_Passage provided_.
B-Trees & Indexes
The data structure behind every relational database index — how B-trees keep data sorted and queries fast.
Why B-Trees?
A B-tree is a self-balancing tree optimized for disk access. Unlike binary trees (2 children per node), B-trees have hundreds of children per node — each node fills one disk page. This means a tree with millions of entries is only 3-4 levels deep.
3 levels = 3 disk reads to find any row among millions.
Real-World Analogy
Like the index at the back of a textbook — instead of reading every page to find “binary search”, you check the index which tells you the exact page. Each level narrows your search — first by letter, then by word, then the page.
B-Tree Structure
interface BTreeNode {
keys: number[]; // sorted keys
values: (Row | number)[]; // row data (leaf) or child page IDs (internal)
isLeaf: boolean;
// In a node with N keys, there are N+1 children
// keys: [10, 20, 30]
// children: [<10] [10-20] [20-30] [>30]
}
class BTree {
private root: BTreeNode;
private order: number; // max keys per node (typically 100-500)
search(key: number): Row | null {
let node = this.root;
while (!node.isLeaf) {
// Binary search within the node (in-memory, fast)
const idx = this.findChildIndex(node, key);
node = this.readPage(node.values[idx] as number);
// Each iteration = 1 disk read
}
// At leaf — find the key
const idx = node.keys.indexOf(key);
return idx >= 0 ? (node.values[idx] as Row) : null;
}
private findChildIndex(node: BTreeNode, key: number): number {
// Binary search: O(log N) within node, but N is small (~200)
let lo = 0, hi = node.keys.length;
while (lo < hi) {
const mid = (lo + hi) >> 1;
if (node.keys[mid] <= key) lo = mid + 1;
else hi = mid;
}
return lo;
}
} How Indexes Work in Practice
-- Without index: full table scan (reads EVERY page)
SELECT * FROM users WHERE email = 'alice@example.com';
-- Reads: ~10,000 pages for a 1M row table
-- With index: B-tree lookup (reads 3-4 pages)
CREATE INDEX idx_users_email ON users (email);
SELECT * FROM users WHERE email = 'alice@example.com';
-- Reads: 3 pages (B-tree traversal) + 1 page (heap fetch) Composite Indexes
-- Composite index: ordered by (country, city, name)

_Action item_.
Answer these questions from the passage on B-trees:
(a) How many levels deep does the passage say a tree with millions of entries is?
(b) What range does the comment on "order" give for the maximum keys per node?
(c) About how many pages does the query read without an index for a 1M row table?

_Information shown_.
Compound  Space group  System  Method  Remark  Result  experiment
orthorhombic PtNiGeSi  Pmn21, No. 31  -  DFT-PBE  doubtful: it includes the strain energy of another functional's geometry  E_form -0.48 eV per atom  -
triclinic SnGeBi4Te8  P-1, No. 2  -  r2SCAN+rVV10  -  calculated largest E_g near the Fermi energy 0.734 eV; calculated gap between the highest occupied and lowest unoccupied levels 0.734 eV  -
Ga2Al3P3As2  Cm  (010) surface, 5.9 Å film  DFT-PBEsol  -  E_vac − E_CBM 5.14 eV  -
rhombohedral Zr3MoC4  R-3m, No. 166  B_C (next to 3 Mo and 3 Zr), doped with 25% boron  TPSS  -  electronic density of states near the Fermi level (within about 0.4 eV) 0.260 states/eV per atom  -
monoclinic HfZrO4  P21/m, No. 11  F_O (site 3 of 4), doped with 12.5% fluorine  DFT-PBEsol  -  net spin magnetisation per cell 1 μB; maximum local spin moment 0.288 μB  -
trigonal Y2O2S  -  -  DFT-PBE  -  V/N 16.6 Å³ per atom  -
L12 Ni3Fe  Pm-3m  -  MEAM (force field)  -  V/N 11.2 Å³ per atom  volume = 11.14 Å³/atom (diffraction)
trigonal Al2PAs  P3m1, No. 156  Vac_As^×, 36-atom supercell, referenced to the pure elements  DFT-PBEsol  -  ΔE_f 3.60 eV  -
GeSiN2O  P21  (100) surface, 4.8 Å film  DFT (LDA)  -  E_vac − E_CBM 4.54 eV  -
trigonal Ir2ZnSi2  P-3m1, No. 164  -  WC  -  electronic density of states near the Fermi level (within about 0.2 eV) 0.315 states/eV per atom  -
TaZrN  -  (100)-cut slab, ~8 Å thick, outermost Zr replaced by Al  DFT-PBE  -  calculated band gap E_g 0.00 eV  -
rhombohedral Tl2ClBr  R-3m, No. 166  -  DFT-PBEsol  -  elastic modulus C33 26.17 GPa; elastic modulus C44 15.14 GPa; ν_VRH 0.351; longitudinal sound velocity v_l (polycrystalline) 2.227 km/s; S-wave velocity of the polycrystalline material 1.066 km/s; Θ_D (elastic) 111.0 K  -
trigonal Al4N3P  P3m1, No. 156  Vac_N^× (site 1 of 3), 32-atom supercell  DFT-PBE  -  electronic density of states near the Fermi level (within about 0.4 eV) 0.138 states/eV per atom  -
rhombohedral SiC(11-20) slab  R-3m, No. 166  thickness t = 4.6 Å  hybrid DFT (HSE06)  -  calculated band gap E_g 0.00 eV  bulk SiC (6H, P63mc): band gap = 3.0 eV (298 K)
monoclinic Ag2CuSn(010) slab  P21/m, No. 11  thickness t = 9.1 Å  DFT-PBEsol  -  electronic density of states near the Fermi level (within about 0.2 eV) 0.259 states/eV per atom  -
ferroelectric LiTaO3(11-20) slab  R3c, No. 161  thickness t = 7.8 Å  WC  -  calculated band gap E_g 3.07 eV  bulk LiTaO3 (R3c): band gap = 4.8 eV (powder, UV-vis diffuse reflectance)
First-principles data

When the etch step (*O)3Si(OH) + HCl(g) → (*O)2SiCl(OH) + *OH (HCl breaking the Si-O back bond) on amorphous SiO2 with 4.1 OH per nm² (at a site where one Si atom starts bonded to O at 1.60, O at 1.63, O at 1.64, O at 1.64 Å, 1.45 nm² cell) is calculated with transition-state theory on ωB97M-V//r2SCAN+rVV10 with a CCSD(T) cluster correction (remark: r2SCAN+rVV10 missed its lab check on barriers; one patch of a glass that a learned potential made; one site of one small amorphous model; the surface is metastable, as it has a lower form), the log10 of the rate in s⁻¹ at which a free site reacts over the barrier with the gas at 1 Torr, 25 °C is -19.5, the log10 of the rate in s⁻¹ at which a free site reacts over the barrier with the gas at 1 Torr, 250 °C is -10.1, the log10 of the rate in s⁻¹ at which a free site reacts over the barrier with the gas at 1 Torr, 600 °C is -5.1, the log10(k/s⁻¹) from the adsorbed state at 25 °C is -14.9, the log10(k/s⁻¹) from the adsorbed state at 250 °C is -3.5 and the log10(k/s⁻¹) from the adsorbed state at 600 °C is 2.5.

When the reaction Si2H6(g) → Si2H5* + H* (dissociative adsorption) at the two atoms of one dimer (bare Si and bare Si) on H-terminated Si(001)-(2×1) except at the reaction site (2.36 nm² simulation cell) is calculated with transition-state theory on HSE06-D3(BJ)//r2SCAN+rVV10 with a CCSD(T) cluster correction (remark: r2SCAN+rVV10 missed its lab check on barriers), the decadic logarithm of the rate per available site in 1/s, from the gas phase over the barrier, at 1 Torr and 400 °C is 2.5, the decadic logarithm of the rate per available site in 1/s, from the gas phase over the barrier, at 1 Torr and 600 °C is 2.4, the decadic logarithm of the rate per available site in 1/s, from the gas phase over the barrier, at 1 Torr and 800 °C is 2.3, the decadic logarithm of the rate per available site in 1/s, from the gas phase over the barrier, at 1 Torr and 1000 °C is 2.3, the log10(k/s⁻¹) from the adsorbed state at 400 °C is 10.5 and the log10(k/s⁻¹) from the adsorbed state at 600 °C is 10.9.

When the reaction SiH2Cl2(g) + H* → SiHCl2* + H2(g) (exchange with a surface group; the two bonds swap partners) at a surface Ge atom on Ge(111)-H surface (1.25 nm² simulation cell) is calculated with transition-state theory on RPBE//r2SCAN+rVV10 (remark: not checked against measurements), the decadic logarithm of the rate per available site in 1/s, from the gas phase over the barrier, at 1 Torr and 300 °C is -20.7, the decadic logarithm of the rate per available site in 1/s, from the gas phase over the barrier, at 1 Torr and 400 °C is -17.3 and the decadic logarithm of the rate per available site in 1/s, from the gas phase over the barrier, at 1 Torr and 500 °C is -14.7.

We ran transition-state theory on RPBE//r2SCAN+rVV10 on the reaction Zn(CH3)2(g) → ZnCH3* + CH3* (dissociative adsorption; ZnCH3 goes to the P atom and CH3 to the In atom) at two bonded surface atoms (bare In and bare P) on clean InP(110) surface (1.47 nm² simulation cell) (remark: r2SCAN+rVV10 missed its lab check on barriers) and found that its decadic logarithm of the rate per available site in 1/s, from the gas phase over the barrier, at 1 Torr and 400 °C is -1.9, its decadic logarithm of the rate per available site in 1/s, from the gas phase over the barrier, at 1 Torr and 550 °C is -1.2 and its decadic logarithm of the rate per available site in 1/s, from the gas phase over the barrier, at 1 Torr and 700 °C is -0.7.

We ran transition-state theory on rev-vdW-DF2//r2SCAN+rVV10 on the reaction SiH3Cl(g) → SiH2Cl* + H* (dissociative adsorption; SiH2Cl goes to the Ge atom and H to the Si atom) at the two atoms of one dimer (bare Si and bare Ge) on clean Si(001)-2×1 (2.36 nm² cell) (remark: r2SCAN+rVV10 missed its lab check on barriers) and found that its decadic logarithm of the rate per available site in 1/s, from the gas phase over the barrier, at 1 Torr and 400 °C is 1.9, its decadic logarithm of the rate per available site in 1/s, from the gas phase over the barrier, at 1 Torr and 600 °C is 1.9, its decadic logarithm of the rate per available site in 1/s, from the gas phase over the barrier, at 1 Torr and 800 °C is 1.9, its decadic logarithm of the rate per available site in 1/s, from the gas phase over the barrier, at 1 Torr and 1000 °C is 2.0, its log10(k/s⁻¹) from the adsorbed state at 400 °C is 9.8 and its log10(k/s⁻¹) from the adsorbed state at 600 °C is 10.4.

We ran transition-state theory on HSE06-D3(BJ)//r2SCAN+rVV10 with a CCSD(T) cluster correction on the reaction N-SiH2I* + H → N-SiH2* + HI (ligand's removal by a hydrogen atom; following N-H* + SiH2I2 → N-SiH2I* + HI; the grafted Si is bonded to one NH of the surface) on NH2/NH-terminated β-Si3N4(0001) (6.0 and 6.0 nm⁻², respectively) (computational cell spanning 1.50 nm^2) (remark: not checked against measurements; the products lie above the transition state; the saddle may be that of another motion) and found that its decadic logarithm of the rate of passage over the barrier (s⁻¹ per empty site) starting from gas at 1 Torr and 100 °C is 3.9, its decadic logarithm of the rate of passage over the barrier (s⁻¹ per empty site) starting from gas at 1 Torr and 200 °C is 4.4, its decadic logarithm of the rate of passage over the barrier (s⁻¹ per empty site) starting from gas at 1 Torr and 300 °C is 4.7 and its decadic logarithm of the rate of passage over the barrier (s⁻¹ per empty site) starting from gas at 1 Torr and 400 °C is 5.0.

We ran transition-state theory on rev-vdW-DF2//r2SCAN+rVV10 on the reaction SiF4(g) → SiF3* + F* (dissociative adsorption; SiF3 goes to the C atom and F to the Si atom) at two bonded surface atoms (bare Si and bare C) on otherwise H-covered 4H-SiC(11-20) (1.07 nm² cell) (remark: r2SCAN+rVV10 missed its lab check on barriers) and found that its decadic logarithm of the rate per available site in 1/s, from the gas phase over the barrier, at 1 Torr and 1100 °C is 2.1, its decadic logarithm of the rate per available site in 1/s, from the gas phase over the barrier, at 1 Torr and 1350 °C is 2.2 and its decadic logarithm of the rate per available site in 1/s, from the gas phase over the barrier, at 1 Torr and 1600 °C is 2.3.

_Answer area_.
(a) 3-4 levels
(b) 100-500
(c) About 10,000 pages